You want to strike a balance between coupling too tightly with specific uses of the API (a la REST) and too closely to the Database (as you pted out)…

andre1sk · December 17, 2018, 1:46pm

Intrusion detection system

peerreynders · December 17, 2018, 4:43pm

The problematic difference in semantics boils down to “joining”.

The “joining” I’m referring to is purely in the service of data transformation or more specifically data mapping. My starting point:

The DB Schema and GraphQL Schema are distinct representations even if to some degree they contain similar data.
The DB Schema is optimized for the application or service that it is supporting.
The GraphQL Schema is optimized for the client(s) that it is supporting.
When moving between these separate representations data mapping has to be performed.

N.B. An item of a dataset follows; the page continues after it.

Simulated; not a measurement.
{"material": "amorphous SiO₂/largely crystalline HfO₂ with an oxide layer of 75% Ga and 25% Sc", "family": "dipole layers between amorphous silica and largely crystalline hafnia", "design": {"dopant": "Sc", "codopant": "Ga", "share": 75}, "added_cations_1e14_per_cm2": {"Ga": 5.44, "Sc": 1.81}, "method": "Learned potentials made this structure. NEP89 quenched the two films, and PET-MAD relaxed them, and then, with every mass set to 25 u, melted the middle of the stack at 5000 K, held it at 3200 K for 4.5 ps, cooled it to 1400 K in 9 ps and then to 100 K, and relaxed it. r²SCAN at 500 eV (PAW, Γ point, dipole correction) then relaxed it for up to 12 steps, towards 0.12 eV/Å. Atoms tagged 0 stayed where the potentials put them, and those tagged 2 moved as one body. The undoped stacks' and crystalline oxides' values were calculated beforehand in the DFT code, with the same PAW files. A threshold shift is the vacuum step of a blank, which is the same stack with a layer of HfO₂, less this stack's.", "check_against_measurements": "This method missed its check: for six elements, differences between mean shifts were 0.32 V off, where 0.25 was allowed and predicting no change gives 0.44. That supports a large change's direction, and not its size. The other quantities are unchecked. No measured shift was compared for Ga. Measured with Sc alone, in other stacks: −0.05 V for a whole film of its oxide, with fixed charge taken out (Adachi et al., ECS Transactions 11(4), 157, 2007).", "limits": "There is no silicon channel, gate metal or fixed charge, and the layer was put at the interface by hand. The potentials have no explicit long-range electrostatics. PET-MAD's energies favour large dipoles more than r²SCAN's do, so it probably exaggerates differences between layers. The slab's free faces can set its gap. The melt's height is fixed by an assumed volume for each oxide, which the added thickness mostly repeats.", "note": "This is one small glass. Its step scatters from glass to glass by 0.6 to 1.2 V, depending on the layer, so only the mean of many is a prediction. A state's shares are as the DFT code divides it among the atoms, and another division would give other shares.", "zero_of_the_shifts": "The blank only adds HfO₂ to HfO₂, which should shift nothing, yet its vacuum step lies 0.26 ± 0.05 V from that of the stack with no layer, for an unknown cause. So the zero of these shifts is unsure by about that much, and those from the blank were mostly more negative than the measured ones.", "threshold_shift_of_all_cells_V": {"mean": 0.043, "standard_error": 0.068, "cells": 127, "mean_from_the_stack_with_no_layer": 0.308}, "r2SCAN": {"vacuum_step_hafnia_less_silica_eV": -1.078, "slab_gap_eV": 4.202, "highest_filled_state_shares": {"Si": 0.0, "O": 0.95, "Hf": 0.05, "Ga": 0.0, "Sc": 0.01}, "lowest_empty_state_shares": {"Si": 0.04, "O": 0.55, "Hf": 0.13, "Ga": 0.24, "Sc": 0.04}, "threshold_shift_V": -0.835, "largest_force_left_eV_per_angstrom": 0.104, "dopants": {"Ga": {"effective_coordination_number": 4.32, "oxygen_bond_angstrom": 1.894, "share_of_its_oxygens_on_Si": 0.35, "share_of_its_oxygens_on_Hf": 0.65}, "Sc": {"effective_coordination_number": 5.38, "oxygen_bond_angstrom": 2.075, "share_of_its_oxygens_on_Si": 0.4, "share_of_its_oxygens_on_Hf": 0.7}}, "Si_O_Si_bridges": 43, "oxygens_on_one_Si": 10, "O_O_bonds": 0}, "structure_from_the_learned_potentials": {"cell_angstrom": [10.5, 10.5, 29.0], "elements": "Si Si O O O O Si Si O Si Si Si O O Si O O O O O Si Si Si O Si Si O O Si Si O Si O O O O O Si Si O O O O O O O O O O O Si O Si O O O Si O O O Si O O O O O O O O Si Si O O O O O O O O Hf Hf O Hf Hf O O Hf O O Hf Hf O O O Hf O O O O O O O Hf O O Hf Hf Hf Hf O O Hf Hf O O O Hf Hf O O O O O O Hf O O Hf Hf O O O O Hf O O Hf O O O Hf O Hf O Ga O O O O Sc Ga O Ga O O Ga Sc Ga O O O O Ga O", "tags": "01010001011101111101010101100000111011110001101110110101101000011001101012222211222222211221121212121111111222211221222111212212121221111122111111111111111111111111", "positions_angstrom": [[0.085, 1.847, 6.502], [0.241, 9.244, 10.077], [5.733, 1.923, 9.164], [1.384, 3.098, 11.699], [9.48, 2.924, 5.87], [9.494, 8.159, 6.441], [8.336, 3.964, 6.497], [0.919, 10.414, 12.684], [6.788, 7.422, 6.212], [2.639, 4.072, 11.162], [6.88, 1.226, 10.074], [6.216, 9.988, 14.886], [6.843, 3.628, 5.923], [2.691, 5.839, 16.42], [3.903, 10.369, 12.95], [1.819, 5.394, 10.658], [6.605, 8.33, 11.819], [1.125, 1.344, 13.582], [8.656, 5.58, 6.393], [4.596, 10.129, 11.515], [0.212, 9.227, 6.793], [10.223, 3.179, 11.885], [4.4, 2.756, 8.769], [9.229, 1.974, 12.541], [8.275, 7.118, 6.873], [8.961, 7.186, 9.802], [0.529, 0.024, 11.082], [4.267, 8.167, 5.43], [3.259, 9.254, 6.18], [3.869, 7.798, 8.548], [1.657, 8.867, 6.069], [5.261, 3.991, 6.184], [4.876, 5.179, 15.057], [8.163, 6.38, 10.922], [10.296, 9.832, 13.687], [4.216, 2.88, 5.558], [5.601, 10.173, 16.398], [2.475, 2.151, 14.184], [5.656, 9.125, 10.781], [3.482, 3.317, 9.988], [1.594, 2.156, 5.952], [10.28, 0.24, 6.305], [2.362, 7.375, 8.976], [4.828, 8.09, 9.834], [2.398, 9.765, 12.818], [8.092, 7.309, 8.494], [8.352, 1.501, 9.464], [9.94, 4.342, 13.007], [6.803, 1.769, 11.63], [3.715, 9.208, 7.751], [7.525, 7.055, 12.275], [9.22, 8.736, 10.265], [5.203, 6.975, 6.109], [8.901, 7.416, 13.118], [8.313, 3.641, 8.078], [7.476, 3.285, 13.93], [7.607, 1.892, 13.043], [0.012, 2.103, 8.103], [10.346, 6.431, 9.371], [4.516, 6.73, 7.549], [3.172, 1.799, 6.229], [5.078, 5.465, 5.484], [3.427, 1.845, 7.84], [2.406, 3.76, 14.272], [9.758, 3.473, 10.351], [3.462, 0.288, 5.673], [4.916, 3.97, 7.796], [3.715, 1.457, 13.404], [3.7, 4.632, 12.218], [9.313, 2.744, 8.971], [1.317, 6.738, 9.987], [0.502, 9.185, 8.411], [8.421, 7.666, 17.836], [4.358, 4.241, 21.757], [1.881, 2.485, 23.515], [4.69, 5.99, 23.569], [9.94, 2.483, 23.569], [1.882, 5.988, 23.516], [5.589, 4.801, 18.312], [9.562, 2.451, 18.143], [3.248, 9.487, 22.042], [7.13, 9.489, 23.513], [5.835, 7.736, 23.143], [0.584, 4.233, 23.144], [4.358, 0.738, 21.758], [1.83, 7.738, 21.556], [0.583, 7.734, 23.143], [9.447, 9.788, 16.12], [2.155, 1.894, 15.766], [0.586, 0.734, 23.145], [8.498, 9.486, 22.042], [2.98, 2.468, 20.018], [7.825, 6.009, 19.923], [9.61, 0.735, 21.757], [7.083, 4.172, 19.4], [7.08, 7.734, 21.556], [0.403, 4.296, 17.772], [1.881, 9.486, 23.515], [8.342, 0.749, 18.19], [7.132, 5.989, 23.516], [8.134, 5.276, 15.486], [0.495, 7.383, 17.633], [9.504, 5.907, 17.043], [4.842, 9.67, 14.038], [3.42, 0.814, 18.097], [0.465, 0.526, 15.62], [1.572, 4.27, 19.492], [3.247, 5.99, 22.042], [5.833, 0.736, 23.144], [4.69, 9.487, 23.569], [7.128, 2.486, 23.514], [4.492, 9.535, 17.983], [1.64, 7.677, 19.409], [9.941, 5.984, 23.567], [1.83, 4.237, 21.559], [0.522, 2.451, 19.556], [8.497, 2.484, 22.043], [8.498, 5.985, 22.042], [4.688, 2.49, 23.57], [0.54, 9.426, 19.446], [2.996, 8.017, 17.691], [0.61, 5.986, 19.812], [9.608, 4.232, 21.758], [5.889, 2.318, 19.132], [3.248, 2.489, 22.042], [7.08, 0.736, 21.558], [3.048, 9.459, 19.883], [5.833, 4.238, 23.145], [9.464, 9.519, 18.142], [7.078, 4.238, 21.559], [8.358, 9.342, 19.91], [1.83, 0.739, 21.557], [9.609, 7.736, 21.755], [7.073, 7.829, 19.384], [5.939, 9.812, 19.307], [3.148, 6.017, 19.691], [4.102, 5.988, 17.894], [10.198, 7.366, 15.32], [4.359, 7.739, 21.755], [9.94, 9.484, 23.568], [1.783, 0.664, 19.408], [3.088, 3.884, 17.942], [1.708, 7.633, 15.975], [6.612, 10.135, 9.955], [6.578, 5.039, 14.479], [6.591, 5.986, 12.967], [8.305, 2.532, 19.917], [0.118, 4.957, 15.429], [1.812, 9.564, 15.692], [1.798, 3.995, 16.284], [3.456, 5.32, 13.893], [2.05, 6.627, 14.035], [7.019, 0.838, 19.569], [1.073, 8.065, 10.911], [8.454, 4.238, 17.915], [9.162, 3.764, 14.823], [0.086, 6.178, 13.722], [9.011, 8.685, 14.598], [7.212, 8.737, 14.818], [9.736, 2.357, 15.914], [5.421, 7.556, 18.226], [0.434, 0.742, 17.703], [4.167, 2.479, 18.592], [7.062, 0.724, 14.067]]}, "structure_after_r2SCAN": {"cell_angstrom": [10.5, 10.5, 29.0], "elements": "Si Si O O O O Si Si O Si Si Si O O Si O O O O O Si Si Si O Si Si O O Si Si O Si O O O O O Si Si O O O O O O O O O O O Si O Si O O O Si O O O Si O O O O O O O O Si Si O O O O O O O O Hf Hf O Hf Hf O O Hf O O Hf Hf O O O Hf O O O O O O O Hf O O Hf Hf Hf Hf O O Hf Hf O O O Hf Hf O O O O O O Hf O O Hf Hf O O O O Hf O O Hf O O O Hf O Hf O Ga O O O O Sc Ga O Ga O O Ga Sc Ga O O O O Ga O", "tags": "01010001011101111101010101100000111011110001101110110101101000011001101012222211222222211221121212121111111222211221222111212212121221111122111111111111111111111111", "positions_angstrom": [[0.085, 1.847, 6.502], [0.248, 9.178, 10.05], [5.733, 1.923, 9.164], [1.43, 3.039, 11.65], [9.48, 2.924, 5.87], [9.494, 8.159, 6.441], [8.336, 3.964, 6.497], [1.074, 10.266, 12.543], [6.788, 7.422, 6.212], [2.675, 4.042, 11.161], [6.894, 1.175, 10.014], [6.375, 9.768, 14.741], [6.843, 3.628, 5.923], [2.794, 5.558, 16.218], [4.052, 10.201, 12.856], [1.832, 5.37, 10.698], [6.718, 8.184, 11.698], [1.298, 1.182, 13.43], [8.656, 5.58, 6.393], [4.767, 10.048, 11.436], [0.212, 9.227, 6.793], [10.274, 3.065, 11.83], [4.4, 2.756, 8.769], [9.306, 1.835, 12.457], [8.275, 7.118, 6.873], [8.993, 7.101, 9.768], [0.621, -0.025, 10.976], [4.267, 8.167, 5.43], [3.259, 9.254, 6.18], [3.869, 7.798, 8.548], [1.657, 8.867, 6.069], [5.261, 3.991, 6.184], [5.038, 5.079, 15.075], [8.204, 6.209, 10.826], [10.452, 9.664, 13.529], [4.216, 2.88, 5.558], [5.837, 9.91, 16.27], [2.647, 1.953, 14.066], [5.787, 9.03, 10.687], [3.48, 3.309, 9.966], [1.594, 2.156, 5.952], [10.28, 0.24, 6.305], [2.362, 7.375, 8.976], [4.874, 8.027, 9.797], [2.55, 9.611, 12.652], [8.092, 7.309, 8.494], [8.366, 1.489, 9.428], [9.966, 4.199, 12.956], [6.844, 1.662, 11.584], [3.715, 9.208, 7.751], [7.611, 6.897, 12.192], [9.244, 8.641, 10.278], [5.203, 6.975, 6.109], [9.035, 7.223, 12.968], [8.313, 3.641, 8.078], [7.55, 3.112, 13.886], [7.689, 1.74, 12.967], [0.012, 2.103, 8.103], [10.393, 6.388, 9.31], [4.516, 6.73, 7.549], [3.172, 1.799, 6.229], [5.078, 5.465, 5.484], [3.427, 1.845, 7.84], [2.59, 3.557, 14.15], [9.789, 3.458, 10.334], [3.462, 0.288, 5.673], [4.916, 3.97, 7.796], [3.9, 1.282, 13.311], [3.782, 4.584, 12.174], [9.313, 2.744, 8.971], [1.34, 6.693, 9.983], [0.502, 9.185, 8.411], [8.625, 7.376, 17.588], [4.687, 3.919, 21.516], [2.21, 2.164, 23.274], [5.019, 5.669, 23.327], [10.269, 2.162, 23.328], [2.21, 5.666, 23.274], [5.774, 4.412, 18.126], [9.832, 2.144, 17.977], [3.576, 9.166, 21.8], [7.459, 9.167, 23.272], [6.164, 7.415, 22.902], [0.913, 3.911, 22.903], [4.687, 0.417, 21.517], [2.159, 7.416, 21.315], [0.912, 7.412, 22.902], [9.614, 9.561, 15.946], [2.322, 1.658, 15.628], [0.915, 0.412, 22.903], [8.827, 9.165, 21.8], [3.315, 2.187, 19.777], [8.123, 5.68, 19.656], [9.939, 0.413, 21.516], [7.333, 3.842, 19.171], [7.409, 7.412, 21.315], [0.598, 4.024, 17.648], [2.21, 9.164, 23.274], [8.63, 0.419, 18.039], [7.461, 5.668, 23.275], [8.286, 5.1, 15.388], [0.68, 7.176, 17.478], [9.681, 5.634, 16.928], [4.967, 9.46, 13.936], [3.711, 0.514, 17.884], [0.639, 0.288, 15.434], [1.881, 3.985, 19.274], [3.576, 5.668, 21.801], [6.162, 0.415, 22.903], [5.018, 9.165, 23.327], [7.457, 2.164, 23.272], [4.74, 9.197, 17.836], [1.943, 7.364, 19.187], [10.27, 5.663, 23.325], [2.159, 3.915, 21.317], [0.844, 2.139, 19.346], [8.826, 2.162, 21.802], [8.826, 5.663, 21.8], [5.016, 2.168, 23.329], [0.871, 9.145, 19.244], [3.252, 7.71, 17.438], [0.906, 5.695, 19.613], [9.937, 3.911, 21.517], [6.181, 1.972, 18.889], [3.576, 2.167, 21.8], [7.409, 0.414, 21.316], [3.385, 9.137, 19.64], [6.161, 3.916, 22.904], [9.771, 9.178, 17.956], [7.406, 3.917, 21.318], [8.679, 8.965, 19.682], [2.159, 0.417, 21.316], [9.937, 7.414, 21.513], [7.334, 7.503, 19.157], [6.236, 9.448, 19.122], [3.434, 5.694, 19.395], [4.372, 5.657, 17.546], [10.373, 7.171, 15.154], [4.688, 7.417, 21.514], [10.269, 9.163, 23.327], [2.078, 0.385, 19.17], [3.321, 3.57, 17.667], [1.877, 7.419, 15.8], [6.691, 10.074, 9.841], [6.728, 4.872, 14.412], [6.676, 5.844, 12.918], [8.603, 2.254, 19.698], [0.262, 4.757, 15.305], [1.995, 9.34, 15.498], [1.906, 3.725, 16.124], [3.589, 5.175, 13.893], [2.187, 6.469, 13.895], [7.274, 0.501, 19.34], [1.064, 8.0, 10.915], [8.653, 3.89, 17.662], [9.283, 3.567, 14.741], [0.224, 6.007, 13.576], [9.175, 8.482, 14.445], [7.365, 8.521, 14.569], [9.949, 2.134, 15.744], [5.672, 7.209, 18.003], [0.672, 0.448, 17.505], [4.464, 2.207, 18.32], [7.182, 0.542, 13.963]]}, "run_times": ["melt and quench of 2 cells with the learned potential PET-MAD, 64 runs (164 atoms): 2,055 to 5,384 s each on 4 vCPUs (AMD EPYC, Intel Xeon).", "r²SCAN relaxation, 128 runs (164 atoms): 103 to 858 s each on 16 vCPUs (AMD EPYC, Intel Xeon).", "HSE06 single point, 4 runs (164 atoms): 388 to 704 s each on 16 vCPUs (AMD EPYC, Intel Xeon)."]}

While tools can certainly algorithmically transform a DB Schema into a functionally equivalent GraphQL schema, the resulting schema will be neither decoupled nor shaped with the client’s needs in mind.

So a client-oriented GraphQL schema will always be more work because it has to be independently designed based on client needs, which means that at the very least the data mappings have to be defined manually and at worse those mappings have to be implemented manually.

I’m still under the impression that you are in pursuit of some all encompassing, canonical, harmonized data schema.

SOA in practice (2007) - 4.2.2 Heterogeneous Data Types p.38:

(the whole section can be viewed via books.google)

Even when it comes to DDD bounded contexts there is duplication of representations to keep the clients of the context decoupled from the context’s internal implementation. For example the sales and support contexts will have separate and distinct internal representations of customer which themselves still differ from the customer representation that is being exchanged between the two (and unifying these representations polymorphically (or worse through inheritance) could lead to undesirable levels of coupling). This smacks in the face of DRY but when it comes distributed systems, dogmatic DRY can lead to tight coupling.